EXTRACTED TEXT →
Start of Block

In Sydney, the steakhouse is reinvented.

By Carli Ratcliff

 

 

 

 

 

 

 

 

 

 

 

 

 

It’s hard to say what makes the biggest impression when you first walk into Neil Perry’s newest Sydney venture. Is it the columns of green marble that tower over moodily lit oak tables and a gleaming show kitchen? Is it the glamorous crowd? The smell of meat grilling over a wood fire? Whichever it is, Rockpool Bar & Grill (66 Hunter St.; 61-2/8078-1900) clearly has all the ingredients of a top-notch establishment.

Perry, perhaps Australia’s most revered chef, has never put much stock in scenery, a bold posture in a city where diners seem obsessed with harbor views. But he couldn’t have chosen a better address for his restaurant. Situated deep in Sydney’s financial district, it occupies a grand space in the landmark City Mutual Building, built in 1936 and generally considered one of the country’s finest examples of Art Deco architecture.

Decked out in dark woods, brass, and leather under a soaring ceiling, the dining room is as elegant as any in town. It should be: Perry spent millions furnishing both this place and his more casual, months-old Spice Temple Chinese restaurant next door. And the food lives up to the promise of the setting. While the chef’s legendary Rockpool on George Street is all about seafood, here, steak is the focus. A folder explaining Perry’s “Beef Philosophy” arrives with the menu and the 3,800-label-strong wine list, providing background about each beef producer used by the kitchen. It also informs diners the meat they’re about to order was earmarked while still in the paddock, and that carcasses are dry-aged on the premises.

There are five tanks of live seafood for those who prefer fish. But the grill’s spotlight is firmly on steak, be it beautifully marbled Blackmore Wagyu sirloin, Cape Grim rib eye on the bone, or grass-fed yearling fillet from Greenham. Looking for something lighter? Head to the intimate bar, home to a magnificent full-blood Wagyu burger served with Gruyere cheese, smoked bacon, and house-made pickle.

End of Block

WHAT THIS TASK INVOLVES →
List the three steaks that the article about Rockpool Bar & Grill names in the sentence beginning "But the grill's spotlight", including the descriptions given with them.

THE DATA →
Start of Block

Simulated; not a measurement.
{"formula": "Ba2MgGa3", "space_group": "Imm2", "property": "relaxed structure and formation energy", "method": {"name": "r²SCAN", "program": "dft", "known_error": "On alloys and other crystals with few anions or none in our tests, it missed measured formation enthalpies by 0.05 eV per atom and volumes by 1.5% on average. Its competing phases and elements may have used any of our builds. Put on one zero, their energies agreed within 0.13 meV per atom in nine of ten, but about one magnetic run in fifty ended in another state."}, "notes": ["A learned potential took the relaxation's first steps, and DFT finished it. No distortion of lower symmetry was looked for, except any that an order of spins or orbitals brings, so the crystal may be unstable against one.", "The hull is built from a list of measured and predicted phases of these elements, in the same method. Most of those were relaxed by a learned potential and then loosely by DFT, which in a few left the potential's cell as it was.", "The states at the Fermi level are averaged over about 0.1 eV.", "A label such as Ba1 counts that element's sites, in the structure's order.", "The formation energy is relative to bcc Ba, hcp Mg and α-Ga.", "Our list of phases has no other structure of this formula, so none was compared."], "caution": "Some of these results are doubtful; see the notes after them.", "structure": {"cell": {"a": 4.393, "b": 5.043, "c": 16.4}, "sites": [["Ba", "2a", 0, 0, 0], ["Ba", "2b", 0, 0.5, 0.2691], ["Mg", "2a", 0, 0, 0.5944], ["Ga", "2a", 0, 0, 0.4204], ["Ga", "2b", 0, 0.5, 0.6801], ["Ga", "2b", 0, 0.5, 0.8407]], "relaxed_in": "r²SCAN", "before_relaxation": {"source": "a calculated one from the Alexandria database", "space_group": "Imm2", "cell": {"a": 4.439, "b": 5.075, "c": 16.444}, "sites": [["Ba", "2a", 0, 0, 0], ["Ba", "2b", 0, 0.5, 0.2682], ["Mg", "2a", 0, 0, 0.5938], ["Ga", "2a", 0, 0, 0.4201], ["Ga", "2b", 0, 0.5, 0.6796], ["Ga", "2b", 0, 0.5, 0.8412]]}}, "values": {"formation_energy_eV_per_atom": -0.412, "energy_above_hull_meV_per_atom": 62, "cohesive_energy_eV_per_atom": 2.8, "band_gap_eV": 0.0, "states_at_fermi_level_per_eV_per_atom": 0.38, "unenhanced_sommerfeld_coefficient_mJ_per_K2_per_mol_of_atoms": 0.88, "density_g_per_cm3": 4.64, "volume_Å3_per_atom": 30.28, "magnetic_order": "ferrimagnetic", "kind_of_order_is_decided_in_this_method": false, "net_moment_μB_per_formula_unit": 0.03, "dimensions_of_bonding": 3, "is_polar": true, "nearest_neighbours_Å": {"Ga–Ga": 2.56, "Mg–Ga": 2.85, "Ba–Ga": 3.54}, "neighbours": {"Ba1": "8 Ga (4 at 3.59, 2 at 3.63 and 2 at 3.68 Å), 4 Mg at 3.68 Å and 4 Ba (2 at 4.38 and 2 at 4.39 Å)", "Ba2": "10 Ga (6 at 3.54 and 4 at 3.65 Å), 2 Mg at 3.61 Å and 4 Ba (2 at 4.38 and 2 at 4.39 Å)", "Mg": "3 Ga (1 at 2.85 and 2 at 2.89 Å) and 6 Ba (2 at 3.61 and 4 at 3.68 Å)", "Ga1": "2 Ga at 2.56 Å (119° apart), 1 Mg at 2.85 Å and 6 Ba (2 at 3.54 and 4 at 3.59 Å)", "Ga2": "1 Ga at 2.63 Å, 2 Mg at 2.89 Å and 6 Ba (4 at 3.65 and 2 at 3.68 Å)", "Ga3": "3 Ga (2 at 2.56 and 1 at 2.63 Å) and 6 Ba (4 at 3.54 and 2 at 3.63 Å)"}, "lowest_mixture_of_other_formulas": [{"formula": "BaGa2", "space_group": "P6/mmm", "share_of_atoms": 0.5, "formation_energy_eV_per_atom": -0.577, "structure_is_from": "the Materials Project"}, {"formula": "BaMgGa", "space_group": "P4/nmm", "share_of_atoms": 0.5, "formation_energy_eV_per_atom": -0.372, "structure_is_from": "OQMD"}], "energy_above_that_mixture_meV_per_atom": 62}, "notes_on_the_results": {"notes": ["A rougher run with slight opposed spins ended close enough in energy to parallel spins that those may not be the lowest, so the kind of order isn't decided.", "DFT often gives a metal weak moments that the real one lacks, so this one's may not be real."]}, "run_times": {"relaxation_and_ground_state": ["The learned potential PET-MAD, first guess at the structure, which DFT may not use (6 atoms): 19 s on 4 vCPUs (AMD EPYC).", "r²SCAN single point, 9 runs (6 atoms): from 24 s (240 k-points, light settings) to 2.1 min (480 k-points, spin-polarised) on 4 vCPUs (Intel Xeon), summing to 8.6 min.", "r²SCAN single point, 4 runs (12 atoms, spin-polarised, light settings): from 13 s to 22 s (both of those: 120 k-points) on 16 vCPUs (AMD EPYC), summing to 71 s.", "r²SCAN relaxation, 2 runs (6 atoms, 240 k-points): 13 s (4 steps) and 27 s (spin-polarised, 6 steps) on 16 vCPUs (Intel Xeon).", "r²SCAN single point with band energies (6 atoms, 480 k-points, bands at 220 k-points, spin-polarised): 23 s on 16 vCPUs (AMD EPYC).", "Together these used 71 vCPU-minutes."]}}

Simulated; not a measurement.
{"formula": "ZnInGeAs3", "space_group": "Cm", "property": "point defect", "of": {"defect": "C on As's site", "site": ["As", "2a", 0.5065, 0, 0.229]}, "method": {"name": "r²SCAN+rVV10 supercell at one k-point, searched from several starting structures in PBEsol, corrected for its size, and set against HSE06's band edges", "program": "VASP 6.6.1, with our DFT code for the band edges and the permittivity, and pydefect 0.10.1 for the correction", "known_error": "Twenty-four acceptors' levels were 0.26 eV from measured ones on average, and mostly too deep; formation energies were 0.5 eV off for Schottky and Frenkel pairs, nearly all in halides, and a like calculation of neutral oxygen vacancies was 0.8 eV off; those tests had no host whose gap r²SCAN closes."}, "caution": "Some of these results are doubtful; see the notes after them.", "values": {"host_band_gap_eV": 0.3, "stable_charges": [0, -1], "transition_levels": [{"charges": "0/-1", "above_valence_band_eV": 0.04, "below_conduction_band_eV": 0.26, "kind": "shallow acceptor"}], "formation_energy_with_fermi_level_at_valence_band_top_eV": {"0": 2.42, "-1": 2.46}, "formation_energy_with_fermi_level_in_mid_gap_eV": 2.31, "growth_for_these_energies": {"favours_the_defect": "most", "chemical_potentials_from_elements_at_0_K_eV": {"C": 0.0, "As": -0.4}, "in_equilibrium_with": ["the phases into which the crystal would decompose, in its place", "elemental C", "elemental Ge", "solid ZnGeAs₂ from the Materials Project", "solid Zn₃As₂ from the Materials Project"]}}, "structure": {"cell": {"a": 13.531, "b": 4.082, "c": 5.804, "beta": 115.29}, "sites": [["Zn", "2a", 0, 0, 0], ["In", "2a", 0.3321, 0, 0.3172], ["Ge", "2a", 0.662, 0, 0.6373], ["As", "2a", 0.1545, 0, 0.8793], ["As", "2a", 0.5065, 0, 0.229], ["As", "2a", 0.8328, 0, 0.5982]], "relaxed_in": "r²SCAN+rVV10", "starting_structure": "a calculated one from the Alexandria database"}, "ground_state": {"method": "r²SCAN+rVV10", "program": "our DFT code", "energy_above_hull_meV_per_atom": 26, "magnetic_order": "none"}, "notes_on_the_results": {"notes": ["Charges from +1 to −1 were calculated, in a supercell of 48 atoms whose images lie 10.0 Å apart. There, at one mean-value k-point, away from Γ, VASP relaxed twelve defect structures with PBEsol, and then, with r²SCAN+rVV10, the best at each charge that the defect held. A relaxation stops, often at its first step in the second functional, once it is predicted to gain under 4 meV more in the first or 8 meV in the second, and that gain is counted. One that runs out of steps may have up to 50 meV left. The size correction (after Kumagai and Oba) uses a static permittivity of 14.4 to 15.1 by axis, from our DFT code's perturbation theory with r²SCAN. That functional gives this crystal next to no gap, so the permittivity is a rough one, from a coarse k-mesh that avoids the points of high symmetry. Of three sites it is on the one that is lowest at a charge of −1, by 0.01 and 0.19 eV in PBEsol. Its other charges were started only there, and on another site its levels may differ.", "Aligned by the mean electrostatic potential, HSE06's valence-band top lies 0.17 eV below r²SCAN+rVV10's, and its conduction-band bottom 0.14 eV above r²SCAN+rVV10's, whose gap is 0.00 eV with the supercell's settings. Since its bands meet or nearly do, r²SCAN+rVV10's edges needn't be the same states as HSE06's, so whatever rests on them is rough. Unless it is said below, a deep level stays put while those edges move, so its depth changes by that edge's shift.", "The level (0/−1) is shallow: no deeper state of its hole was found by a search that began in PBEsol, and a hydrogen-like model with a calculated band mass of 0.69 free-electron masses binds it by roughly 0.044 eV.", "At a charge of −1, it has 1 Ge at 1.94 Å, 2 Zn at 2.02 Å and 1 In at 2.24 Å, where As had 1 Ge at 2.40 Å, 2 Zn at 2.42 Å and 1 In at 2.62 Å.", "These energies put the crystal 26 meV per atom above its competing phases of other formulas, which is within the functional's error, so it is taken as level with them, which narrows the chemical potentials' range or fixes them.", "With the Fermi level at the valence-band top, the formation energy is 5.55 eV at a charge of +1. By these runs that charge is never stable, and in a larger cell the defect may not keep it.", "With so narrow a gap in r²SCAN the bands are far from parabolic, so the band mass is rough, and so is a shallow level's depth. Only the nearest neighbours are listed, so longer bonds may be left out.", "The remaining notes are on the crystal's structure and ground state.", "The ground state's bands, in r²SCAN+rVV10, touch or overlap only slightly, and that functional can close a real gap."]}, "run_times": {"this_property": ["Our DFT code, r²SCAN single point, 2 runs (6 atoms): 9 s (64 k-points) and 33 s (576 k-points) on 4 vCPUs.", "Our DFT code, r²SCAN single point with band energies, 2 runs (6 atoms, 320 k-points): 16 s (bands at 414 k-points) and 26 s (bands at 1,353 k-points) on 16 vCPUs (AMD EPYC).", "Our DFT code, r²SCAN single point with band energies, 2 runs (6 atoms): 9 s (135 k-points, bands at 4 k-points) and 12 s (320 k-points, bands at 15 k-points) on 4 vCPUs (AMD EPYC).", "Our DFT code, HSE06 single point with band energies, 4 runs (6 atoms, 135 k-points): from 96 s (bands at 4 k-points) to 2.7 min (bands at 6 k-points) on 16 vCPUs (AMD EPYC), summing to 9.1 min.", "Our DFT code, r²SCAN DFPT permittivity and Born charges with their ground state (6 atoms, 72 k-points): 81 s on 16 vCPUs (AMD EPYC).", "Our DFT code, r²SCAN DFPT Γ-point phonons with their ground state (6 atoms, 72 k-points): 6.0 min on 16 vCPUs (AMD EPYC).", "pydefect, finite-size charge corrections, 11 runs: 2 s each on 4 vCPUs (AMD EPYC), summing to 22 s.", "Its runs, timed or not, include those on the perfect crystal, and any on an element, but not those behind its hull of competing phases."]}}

End of Block

REPLY TO THE TASK →
- beautifully marbled Blackmore Wagyu sirloin
- Cape Grim rib eye on the bone
- grass-fed yearling fillet from Greenham